Cut buttermilk biscuits in half.  Mix the herbs into the melted butter and dip each biscuit half into the butter mixture. Layer into a Bundt pan. Cover and refrigerate overnight. Preheat oven 400 degrees and place Bundt pan on foil-lined cookie sheet, and then bake for 25–30 minutes, until golden brown.Let cool for a couple of minutes and then flip the Bundt pan over onto a serving plate. Then pull the biscuits apart.

Old-Fashioned Mashed Potatoes


5 large russet potatoes
1 1/2 sticks of butter
approximately 4 cups of skim or 2% milk
1/2 cup heavy cream
fleur de sel


What makes these mashed potatoes taste homemade is the perfect imperfection of the potatoes, with strategic lumps and skin. Also, skip the yukons and go for the traditional russets, just like Grandmama did.

Peel the potatoes, leaving some of the skin. Cover potatoes in heavy pot with just enough water to fully submerge. Add 6–7 tablespoons of salt and bring to a boil. Immediately lower heat and continue to simmer until potatoes are very tender and fully cooked, about 20–25 minutes. Drain well. 

Pass potatoes through a food mill or potato ricer, leaving some lumps and skin on the potatoes. Heat milk and cream with about 3 tablespoons of fleur de sel until just simmering. Over low heat, slowly add 1/2 cup milk at a time to the potatoes until absorbed, stirring gently with a spatula. The secret to the potatoes is slow cooking, allowing the milk to absorb, and constant stirring, almost like a risotto. When you have only a half-cup of milk left, add in the butter a quarter stick at a time, alternating with the milk. Finish with the remaining butter and cream, and salt with the fleur de sel to taste. Potatoes may be made up to 2 hours ahead of time and reheated when you are ready to feast. 

Bourbon Pumpkin Pie


pastry dough
1 (15-oz) can pumpkin
1 cup heavy cream
1/3 cup sour cream
2 large eggs, beaten
2/3 cup light brown sugar, firmly packed
1/4 cup bourbon
2 teaspoon ground cinnamon
1 teaspoon ground ginger
1/2 teaspoon salt


It’s amazing what a dash of liquor can do to a simple pumpkin pie. Cheers!
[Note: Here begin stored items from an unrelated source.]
transition-state theory with Eckart tunneling on PW6B95-D3(BJ)//ωB97X-D3(BJ) run on gas-phase reaction HF + Si(OH)(OSiH3)3 → H2O + SiF(OSiH3)3, second reactant: a molecular model of a lone silanol; surface modeled: silica (remark: not checked against measurements) finished: log10 k at 100 °C (high-pressure limit, k in cm³ molecule⁻¹ s⁻¹) = -24.0, log10 k at 200 °C (high-pressure limit, k in cm³ molecule⁻¹ s⁻¹) = -22.0, log10 k at 300 °C (high-pressure limit, k in cm³ molecule⁻¹ s⁻¹) = -20.7, log10 k at 400 °C (high-pressure limit, k in cm³ molecule⁻¹ s⁻¹) = -19.7
transition-state theory with Eckart tunneling on r2SCAN-D4//ωB97X-D3(BJ) run on gas-phase abstraction Ru(dmbd)(CO)3 + OH → Ru(CH3C(CH2)C(CH2)CH2)(CO)3 + H2O, dmbd: 2,3-dimethylbutadiene (remark: not checked against measurements) finished: log10 k at 100 °C (high-pressure limit, k in cm³ molecule⁻¹ s⁻¹) = -9.5, log10 k at 200 °C (high-pressure limit, k in cm³ molecule⁻¹ s⁻¹) = -9.9, log10 k at 300 °C (high-pressure limit, k in cm³ molecule⁻¹ s⁻¹) = -10.3, log10 k at 400 °C (high-pressure limit, k in cm³ molecule⁻¹ s⁻¹) = -10.7
transition-state theory with Eckart tunneling on ωB97M-V//ωB97X-D3(BJ) run on the gas-phase reaction SiCl(CH3)3 + HOSiH2OSiH2OH → Si(CH3)3(OSiH2OSiH2OH) + HCl, second reactant: a molecular model of a pair of neighbouring silanols; surface modeled: silica (remark: not checked against measurements; a proton relay through the neighboring OH wasn't searched, and can be far lower) finished: log10 k at 100 °C (high-pressure limit, k in cm³ molecule⁻¹ s⁻¹) = -28.3, log10 k at 200 °C (high-pressure limit, k in cm³ molecule⁻¹ s⁻¹) = -25.8, log10 k at 300 °C (high-pressure limit, k in cm³ molecule⁻¹ s⁻¹) = -24.2, log10 k at 400 °C (high-pressure limit, k in cm³ molecule⁻¹ s⁻¹) = -23.0
transition-state theory with Eckart tunneling on PBE0-D3(BJ)//ωB97X-D3(BJ) run on gas-phase silyl group transfer between IrCl₃ and Si₂H₆ producing Ir(SiH₃)Cl₂ and SiH₃Cl (remark: not checked against measurements; overstated, as the saddle lies below the reactants; strong spin-orbit coupling is left out) finished: log10 k at 100 °C (high-pressure limit, k in cm³ molecule⁻¹ s⁻¹) = -9.5, log10 k at 200 °C (high-pressure limit, k in cm³ molecule⁻¹ s⁻¹) = -9.5, log10 k at 300 °C (high-pressure limit, k in cm³ molecule⁻¹ s⁻¹) = -9.8, log10 k at 400 °C (high-pressure limit, k in cm³ molecule⁻¹ s⁻¹) = -10.4
transition-state theory with Eckart tunneling on PBE0-D3(BJ)//ωB97X-D3(BJ) run on gas-phase ligand exchange MoH2Cp2 + Al(CH3)2Cl → MoHCp2Cl + AlH(CH3)2 (remark: not checked against measurements) finished: log10 k at 100 °C (high-pressure limit, k in cm³ molecule⁻¹ s⁻¹) = -28.3, log10 k at 200 °C (high-pressure limit, k in cm³ molecule⁻¹ s⁻¹) = -25.7, log10 k at 300 °C (high-pressure limit, k in cm³ molecule⁻¹ s⁻¹) = -23.9, log10 k at 400 °C (high-pressure limit, k in cm³ molecule⁻¹ s⁻¹) = -22.6
transition-state theory with Eckart tunneling on ωB97M-V//ωB97X-D3(BJ) run on gas-phase abstraction Ru(CH2CHCHCH2)(PhEt) + H → Ru(cyclo[C(CH2CH2)CHCHCHCHCH])(CH2CHCHCH2) + H2, PhEt: ethylbenzene (remark: not checked against measurements) finished: log10 k at 100 °C (high-pressure limit, k in cm³ molecule⁻¹ s⁻¹) = -16.5, log10 k at 200 °C (high-pressure limit, k in cm³ molecule⁻¹ s⁻¹) = -15.4, log10 k at 300 °C (high-pressure limit, k in cm³ molecule⁻¹ s⁻¹) = -14.7, log10 k at 400 °C (high-pressure limit, k in cm³ molecule⁻¹ s⁻¹) = -14.1
transition-state theory with Eckart tunneling on CCSD(T)//ωB97X-D3(BJ) run on gas-phase reaction HCl + SiH(NH2)3 → H2 + SiCl(NH2)3, second reactant: a molecular model of a hydride on nitride; surface modeled: silicon nitride (remark: not checked against measurements) finished: log10 k at 100 °C (high-pressure limit, k in cm³ molecule⁻¹ s⁻¹) = -27.9, log10 k at 200 °C (high-pressure limit, k in cm³ molecule⁻¹ s⁻¹) = -24.8, log10 k at 300 °C (high-pressure limit, k in cm³ molecule⁻¹ s⁻¹) = -22.8, log10 k at 400 °C (high-pressure limit, k in cm³ molecule⁻¹ s⁻¹) = -21.4
transition-state theory with Eckart tunneling on r2SCAN-D4//ωB97X-D3(BJ) run on gas-phase abstraction MoH2Cp2 + OH → MoHCp2 + H2O (remark: not checked against measurements; overstated, as the saddle lies below the reactants) finished: log10 k at 100 °C (high-pressure limit, k in cm³ molecule⁻¹ s⁻¹) = -9.3, log10 k at 200 °C (high-pressure limit, k in cm³ molecule⁻¹ s⁻¹) = -9.3, log10 k at 300 °C (high-pressure limit, k in cm³ molecule⁻¹ s⁻¹) = -9.6, log10 k at 400 °C (high-pressure limit, k in cm³ molecule⁻¹ s⁻¹) = -9.9
transition-state theory with Eckart tunneling on ωB97M-V//ωB97X-D3(BJ) run on exchange reaction SiH(CH₃)₃(g) + Zn(C₂H₅)₂(g) → SiH(CH₂CH₃)(CH₃)₂(g) + Zn(C₂H₅)(CH₃)(g) (remark: not checked against measurements) finished: log10 k at 100 °C (high-pressure limit, k in cm³ molecule⁻¹ s⁻¹) = -42.0, log10 k at 200 °C (high-pressure limit, k in cm³ molecule⁻¹ s⁻¹) = -36.4, log10 k at 300 °C (high-pressure limit, k in cm³ molecule⁻¹ s⁻¹) = -32.7, log10 k at 400 °C (high-pressure limit, k in cm³ molecule⁻¹ s⁻¹) = -30.1
transition-state theory with Eckart tunneling on r2SCAN-D4//ωB97X-D3(BJ) run on exchange reaction SiH(CH₃)₃(g) + SiH₂Cl₂(g) → SiCl(CH₃)₃(g) + SiH₃Cl(g) (remark: not checked against measurements) finished: log10 k at 100 °C (high-pressure limit, k in cm³ molecule⁻¹ s⁻¹) = -33.8, log10 k at 200 °C (high-pressure limit, k in cm³ molecule⁻¹ s⁻¹) = -29.6, log10 k at 300 °C (high-pressure limit, k in cm³ molecule⁻¹ s⁻¹) = -26.9, log10 k at 400 °C (high-pressure limit, k in cm³ molecule⁻¹ s⁻¹) = -25.0
transition-state theory with Eckart tunneling on CCSD(T)//ωB97X-D3(BJ) run on gas-phase reaction SiCl(CH3)3 + SiH3OH → Si(CH3)3(OSiH3) + HCl, second reactant: a molecular model of a lone silanol, in its smallest model; surface modeled: silica (remark: not checked against measurements) finished: log10 k at 100 °C (high-pressure limit, k in cm³ molecule⁻¹ s⁻¹) = -30.4, log10 k at 200 °C (high-pressure limit, k in cm³ molecule⁻¹ s⁻¹) = -27.2, log10 k at 300 °C (high-pressure limit, k in cm³ molecule⁻¹ s⁻¹) = -25.0, log10 k at 400 °C (high-pressure limit, k in cm³ molecule⁻¹ s⁻¹) = -23.5
transition-state theory with Eckart tunneling on ωB97M-V//ωB97X-D3(BJ) run on homogeneous gas reaction in which MoCl₄ oxidatively adds CH₃OH to afford MoH(CH₃O)Cl₄ (remark: this method missed its lab check on rates; needs a change of spin, so may be far slower; may be far slower at low pressure; a path in another spin may be far faster) finished: log10 k (k in cm³ molecule⁻¹ s⁻¹, 100 °C, singlet path, high-pressure limit) = -44.7, log10 k (k in cm³ molecule⁻¹ s⁻¹, 200 °C, singlet path, high-pressure limit) = -38.3, log10 k (k in cm³ molecule⁻¹ s⁻¹, 300 °C, singlet path, high-pressure limit) = -34.1, log10 k (k in cm³ molecule⁻¹ s⁻¹, 400 °C, singlet path, high-pressure limit) = -31.1
transition-state theory with Eckart tunneling on PW6B95-D3(BJ)//ωB97X-D3(BJ) run on gas-phase abstraction Pt(CH3)2(cod) + H → Pt(cyclo[CH2CH2CHCHCH2CHCHCH])(CH3)2 + H2, cod: 1,5-cyclooctadiene (remark: not checked against measurements) finished: log10 k at 100 °C (high-pressure limit, k in cm³ molecule⁻¹ s⁻¹) = -11.7, log10 k at 200 °C (high-pressure limit, k in cm³ molecule⁻¹ s⁻¹) = -11.5, log10 k at 300 °C (high-pressure limit, k in cm³ molecule⁻¹ s⁻¹) = -11.3, log10 k at 400 °C (high-pressure limit, k in cm³ molecule⁻¹ s⁻¹) = -11.1
transition-state theory with Eckart tunneling on PBE0-D3(BJ)//ωB97X-D3(BJ) run on gas-phase protolysis Ru(dmpd)2 + HCl → Ru(dmpd)Cl + Hdmpd, Hdmpd: 2,4-dimethyl-1,3-pentadiene, dmpd: 2,4-dimethylpentadienyl (remark: the same calculation in ωB97M-V missed its lab check on rates) finished: log10 k at 100 °C (high-pressure limit, k in cm³ molecule⁻¹ s⁻¹) = -19.5, log10 k at 200 °C (high-pressure limit, k in cm³ molecule⁻¹ s⁻¹) = -18.2, log10 k at 300 °C (high-pressure limit, k in cm³ molecule⁻¹ s⁻¹) = -17.3, log10 k at 400 °C (high-pressure limit, k in cm³ molecule⁻¹ s⁻¹) = -16.7
transition-state theory with Eckart tunneling on ωB97M-V//ωB97X-D3(BJ) run on exchange reaction TiF₄(g) + Zn(C₂H₅)₂(g) → Ti(C₂H₅)F₃(g) + Zn(C₂H₅)F(g) (remark: not checked against measurements) finished: log10 k at 100 °C (high-pressure limit, k in cm³ molecule⁻¹ s⁻¹) = -17.9, log10 k at 200 °C (high-pressure limit, k in cm³ molecule⁻¹ s⁻¹) = -17.2, log10 k at 300 °C (high-pressure limit, k in cm³ molecule⁻¹ s⁻¹) = -16.8, log10 k at 400 °C (high-pressure limit, k in cm³ molecule⁻¹ s⁻¹) = -16.5
transition-state theory with Eckart tunneling on CCSD(T)//ωB97X-D3(BJ) run on the gas-phase silylation IrCl3 + SiH4 → Ir(SiH3)Cl2 + HCl (remark: not checked against measurements; in ωB97M-V at 300 °C it's limited by collisions, so only an upper bound; a large T1 diagnostic; overstated, as the saddle lies below the reactants; strong spin-orbit coupling is left out; its basis overbinds saddles with such heavy atoms, so the barrier is probably too low) finished: log10 k at 100 °C (high-pressure limit, k in cm³ molecule⁻¹ s⁻¹) = -9.4, log10 k at 200 °C (high-pressure limit, k in cm³ molecule⁻¹ s⁻¹) = -9.3, log10 k at 300 °C (high-pressure limit, k in cm³ molecule⁻¹ s⁻¹) = -9.4, log10 k at 400 °C (high-pressure limit, k in cm³ molecule⁻¹ s⁻¹) = -9.5
transition-state theory with Eckart tunneling on r2SCAN-D4//ωB97X-D3(BJ) run on the gas-phase oxidative addition WCp2 + CH3OH → WH(CH3O)Cp2 (remark: the same calculation in ωB97M-V missed its lab check on rates; needs a change of spin, so may be far slower; may be far slower at low pressure; strong spin-orbit coupling is left out) finished: log10 k (k in cm³ molecule⁻¹ s⁻¹, 100 °C, singlet path, high-pressure limit) = -16.4, log10 k (k in cm³ molecule⁻¹ s⁻¹, 200 °C, singlet path, high-pressure limit) = -16.2, log10 k (k in cm³ molecule⁻¹ s⁻¹, 300 °C, singlet path, high-pressure limit) = -16.0, log10 k (k in cm³ molecule⁻¹ s⁻¹, 400 °C, singlet path, high-pressure limit) = -15.8
transition-state theory with Eckart tunneling on PBE0-D3(BJ)//ωB97X-D3(BJ) run on gas-phase silyl group transfer between TiCl₄ and SiH₄ producing Ti(SiH₃)Cl₃ and HCl (remark: not checked against measurements) finished: log10 k at 100 °C (high-pressure limit, k in cm³ molecule⁻¹ s⁻¹) = -36.6, log10 k at 200 °C (high-pressure limit, k in cm³ molecule⁻¹ s⁻¹) = -31.5, log10 k at 300 °C (high-pressure limit, k in cm³ molecule⁻¹ s⁻¹) = -28.1, log10 k at 400 °C (high-pressure limit, k in cm³ molecule⁻¹ s⁻¹) = -25.6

Using your favorite pastry dough recipe, roll out enough to fit a 12-inch pie dish. Place dough inside the dish and gently prick the bottom with a fork. Trim the excess dough and crimp edges with a fork. Chill for at least 20 minutes.

Preheat oven to 375°F with rack in middle. Line the pie dough with foil and fill with weights or dried beans. Bake until the edges are golden, about 20 minutes. Remove weights and foil and continue to bake until golden all over, about 10 minutes. Remove from oven and cool completely.

Combine the pumpkin, heavy cream, sour cream, eggs, sugar, bourbon, cinnamon, ginger, and salt. Whisk until combined and pour into the cooled shell. Bake until the edges are set but the center is slightly loose, about 45 minutes. Cool completely and serve with whipped cream.